Using the currency report below, answer these short questions:
1. Against which currency did the yen rise as speculation about the automakers' bailout cut demand for higher-yielding assets?
2. In which two regions did the deepening global economic slump spur stock losses?
3. Who spoke about the $700 billion package in a House hearing?

→ EXTRACTED TEXT
*** Block opens ***

19.11.2008 14:51

European focus:

The yen rose against the dollar as speculation U.S. lawmakers will fail to agree on a bailout for automakers cut demand for higher-yielding assets bought with funds borrowed in Japan.
The currency also gained against the Australian dollar and the British pound as a deepening global economic slump spurred stock losses in Asia and Europe. A $700 billion U.S. financial stability package isn't intended to prevent General Motors Corp., Ford Motor Co. and Chrysler LLC from collapsing, Treasury Secretary Henry Paulson said in a House hearing yesterday.

*** Block closes ***

→ INFORMATION PROVIDED
*** Block opens ***

Simulation summary

indium orthovanadate-III; r2SCANh; calculated band gap 4.5 eV
monoclinic Ag2Ba4O7 (P2_1/c), temperature: 300; Boltzmann equation in the hybrid HSE06; mean lattice thermal conductivity at 300 K by the Boltzmann equation in HSE06 1.48 W/(m K); lattice thermal conductivity in its worst direction at 300 K by the Boltzmann equation in HSE06 1.33 W/(m K); ratio of the best direction's lattice thermal conductivity to the worst's at 300 K by the Boltzmann equation in HSE06 1.33; mean width of the phonons, as a share of their frequency, at 300 K by the Boltzmann equation in HSE06 6.51 %; share of the lattice thermal conductivity that is tunnelling between modes at 300 K by the Boltzmann equation in HSE06 23.85 %
hexagonal PdMgTb (P-62m); r2SCAN meta-GGA; width of the hyperbolic range of photon energy 0.00 eV; chroma C* 13; lightness L* 82; redness a* -4; yellowness b* 13; least plasma energy over polarisations 2.92 eV
tetragonal sodium tetrafluoroaurate(III) (NaAuF4) (I4/mcm), (100) face; r2SCAN meta-GGA; surface energy 0.2 J/m²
Calculated properties

Calculations on a rhombohedral copper zinc selenide CuZnSe2(11-20) slab (space group No. 160) (7.9-Å-thick slab) with PBE yield a density of states within about 0.2 eV of the Fermi level of 0.602 states/eV per atom.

First-principles data

When Cd5Zn2S7 (P1) is calculated with HISS, the calculated largest eigenvalue gap in the neighborhood of the Fermi level is 2.799 eV and the calculated E_LUMO − E_HOMO is 2.799 eV.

*** Block closes ***

→ RESULT BELOW
1. The dollar
2. Asia and Europe
3. Treasury Secretary Henry Paulson